In keeping with the concert’s summer theme, one of her pieces (on the clarinet) will be the late Paul Reade’s Victorian Kitchen Garden suite, familiar to viewers of the eponymous 1987 TV series. On the classical saxophone, she’ll give Rachel Portman’s Madame du Lac from the 2002 film The Truth About Charlie, followed by the theme from the 2015 TV series Wolf Hall, composed by Debbie Wiseman.
And if playing with the Radlett Choral Society weren’t prestigious enough, Hannah remembers performing Walton’s Façade for Prince Charles while she was still at the Purcell School and suspects that HRH might be in the audience at a performance of British music she and others have been asked (under conditions of great secrecy) to give at St James’s Palace next month. But she’s hoping the Prince has a short memory. “He’ll think I’m really boring if I play it again!”
When she’s not performing, Hannah finds time to teach music, a job she loves and for which she draws on the example of her own former tutor at Paris, the international soloist Jean-Yves Fourmeau, whom she credits with ‘teaching her to fly’ and whom she still regards as “a little bird on my shoulder”, especially when she is under pressure.
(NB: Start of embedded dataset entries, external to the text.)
# Properties predicted by machine learning for known or invented materials (not first-principles results)

## CuMn4Li3P4 (P-42m, tetragonal), magnesium substituting for lithium (Mg_Li), optimal growth conditions for forming the defect
ML-r2SCAN with HSE06 band edges results
remark: further charges may be stable
formation energy ΔE_f with the Fermi level at the center of the bandgap: 0.63 eV

## Ba8In8O19 (Cm), interstitial H, in the growth that favours it most
ML-r2SCAN with HSE06 band edges results
remark: further charges may be stable
formation energy ΔE_f with the Fermi level at the center of the bandgap: 0.12 eV

## Ca3Ge2As4 (P21/c, monoclinic), tellurium substituting for arsenic (Te_As), optimal growth conditions for forming the defect
ML-r2SCAN with HSE06 band edges results
remark: further charges may be stable
formation energy ΔE_f with the Fermi level at the center of the bandgap: 0.82 eV

## Mo2CrSc2O12 (Fmm2, orthorhombic), aluminum substituting for chromium (Al_Cr), optimal growth conditions for forming the defect
ML-r2SCAN with HSE06 band edges results
remark: further charges may be stable
formation energy ΔE_f with the Fermi level at the center of the bandgap: 2.47 eV

## CdHgKCl5 (C2/c, monoclinic), polonium substituting for chlorine (Po_Cl)
an ML model of the study of a defect (r2SCAN+rVV10, against HSE06's band edges) results
remark: further charges may be stable
mid-gap defect formation energy in the most favourable chemical-potential limit: 1.85 eV

## Ag2La2O2TeSe (P4mm, tetragonal), fluorine substituting for oxygen (F_O), optimal growth conditions for forming the defect
ML-r2SCAN with HSE06 band edges results
remark: further charges may be stable
formation energy ΔE_f with the Fermi level at the center of the bandgap: 0.54 eV

## In5Bi3S12 (C2/m, monoclinic), oxygen substituting for bismuth (O_Bi), optimal growth conditions for forming the defect
ML-r2SCAN with HSE06 band edges results
remark: further charges may be stable
formation energy ΔE_f with the Fermi level at the center of the bandgap: 1.70 eV

## AlNbO4 (Pbcn), interstitial Nb, in the growth that favours it most
ML-r2SCAN with HSE06 band edges results
remark: further charges may be stable
formation energy ΔE_f with the Fermi level at the center of the bandgap: -1.90 eV

## Si2AsPCl2 (P3), Se on Cl's site
an ML model of the study of a defect (r2SCAN+rVV10, against HSE06's band edges, with one trapped carrier's self-interaction removed) results
remark: further charges may be stable
mid-gap defect formation energy in the most favourable chemical-potential limit: 1.05 eV

## MgPtO3 (Pnma), interstitial Na
an ML model of the study of a defect (r2SCAN, against HSE06's band edges) results
remark: further charges may be stable
mid-gap defect formation energy in the most favourable chemical-potential limit: 4.91 eV

## Mo3Nb8OsO32 (P1, triclinic), vacancy on the oxygen sublattice (V_O), optimal growth conditions for forming the defect
ML-r2SCAN with HSE06 band edges results
remark: further charges may be stable
formation energy ΔE_f with the Fermi level at the center of the bandgap: 0.23 eV

## ZnNaPO4 (P21/c, monoclinic), fluorine substituting for oxygen (F_O), optimal growth conditions for forming the defect
ML-r2SCAN with HSE06 band edges results
remark: further charges may be stable
formation energy ΔE_f with the Fermi level at the center of the bandgap: 0.79 eV

## Sc2UO6 (P42/mnm), O vacancy, in the growth that favours it most
ML-r2SCAN with HSE06 band edges results
remark: further charges may be stable
formation energy ΔE_f with the Fermi level at the center of the bandgap: 0.70 eV

## MgSe2 (Pa-3, cubic), arsenic substituting for selenium (As_Se), optimal growth conditions for forming the defect
ML-r2SCAN with HSE06 band edges results
remark: further charges may be stable
formation energy ΔE_f with the Fermi level at the center of the bandgap: 1.57 eV

## Sc2Si2O7 (C2/m, monoclinic), carbon substituting for oxygen (C_O), optimal growth conditions for forming the defect
ML-r2SCAN with HSE06 band edges results
remark: further charges may be stable
formation energy ΔE_f with the Fermi level at the center of the bandgap: 3.92 eV

## ordered ZnSiSb0.5As1.5 (C2, monoclinic), gold substituting for zinc (Au_Zn), optimal growth conditions for forming the defect
ML-r2SCAN with HSE06 band edges results
remark: further charges may be stable
formation energy ΔE_f with the Fermi level at the center of the bandgap: 0.89 eV

## YSbSe3 (P21/m, monoclinic), tellurium substituting for antimony (Te_Sb), optimal growth conditions for forming the defect
ML-r2SCAN+rVV10 with HSE06 band edges results
remark: further charges may be stable
formation energy ΔE_f with the Fermi level at the center of the bandgap: 0.80 eV

## CuGaGeSiP4 (I-4), interstitial H
an ML model of the study of a defect (r2SCAN+rVV10, against HSE06's band edges) results
remark: further charges may be stable
mid-gap defect formation energy in the most favourable chemical-potential limit: 1.84 eV

## MgIn2SnAs4 (I-42m), Mg on In's site, in the growth that favours it most
ML-r2SCAN+rVV10 with HSE06 band edges results
remark: further charges may be stable
formation energy ΔE_f with the Fermi level at the center of the bandgap: 0.52 eV

## Tc7Nb11O52 (P1, triclinic), vacancy on the niobium sublattice (V_Nb), optimal growth conditions for forming the defect
ML-r2SCAN with HSE06 band edges results
remark: further charges may be stable
formation energy ΔE_f with the Fermi level at the center of the bandgap: 5.43 eV

## ordered ZrSe0.5S1.5 (C2/m, monoclinic), interstitial hydrogen atom (H_i), optimal growth conditions for forming the defect
ML-r2SCAN+rVV10 with HSE06 band edges results
remark: further charges may be stable
formation energy ΔE_f with the Fermi level at the center of the bandgap: 0.68 eV

## NbBaCsS4 (P-1, triclinic), vacancy on the niobium sublattice (V_Nb), optimal growth conditions for forming the defect
ML-r2SCAN+rVV10 with HSE06 band edges results
remark: further charges may be stable
formation energy ΔE_f with the Fermi level at the center of the bandgap: 1.57 eV

## PoO2 (Pbcn), Ge on Po's site, in the growth that favours it most
ML-r2SCAN with HSE06 band edges results
remark: further charges may be stable
formation energy ΔE_f with the Fermi level at the center of the bandgap: 1.77 eV

## ordered Sn0.125Ge0.875Te (R3m, rhombohedral), silver substituting for tin (Ag_Sn)
an ML model of the study of a defect (r2SCAN+rVV10, against HSE06's band edges) results
remark: further charges may be stable
mid-gap defect formation energy in the most favourable chemical-potential limit: -0.36 eV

Pressed again about her favourite music, Hannah eventually singles out the traditional Japanese folk song about the past, Hamabe No Uta, for its power to reduce an audience to tears with its simplicity; as well as two other composers whose music she always turns to.
One of these is Bach, whose work she describes as “so simple yet so beautifully crafted… and works on any instrument and any level”; the other is the contemporary film and TV composer Jonathan Goldstein, who, she says, writes “some of the most beautiful pieces I’ve ever played, with a melody and a story.”
It’s just as well Hannah admires Jonathan’s work, as she is marrying him next month in a ceremony on London Bridge, followed by a reception on a boat, with music played by a quartet led by the couple’s favourite crooner from the Savoy.
“We connect as people and we connect musically,” she says of her fiancé, whom she first met several years ago when they both worked, bizarrely, on an advert for Felix cat food, for which Jonathan composed the music and Hannah played the baritone sax. (In the ad, which can be found on YouTube, the alarm goes off when Felix needs feeding.)
“I’d still love Jonathan even if he didn’t write music for me, but – and I’m not just saying this – he is ferociously talented,” she says proudly.
One can safely assume, therefore, that if Hannah were to be marooned on a desert island, with nothing but the Bible, the complete works of Shakespeare and eight pieces of music for company, at least some of that music would be by Jonathan.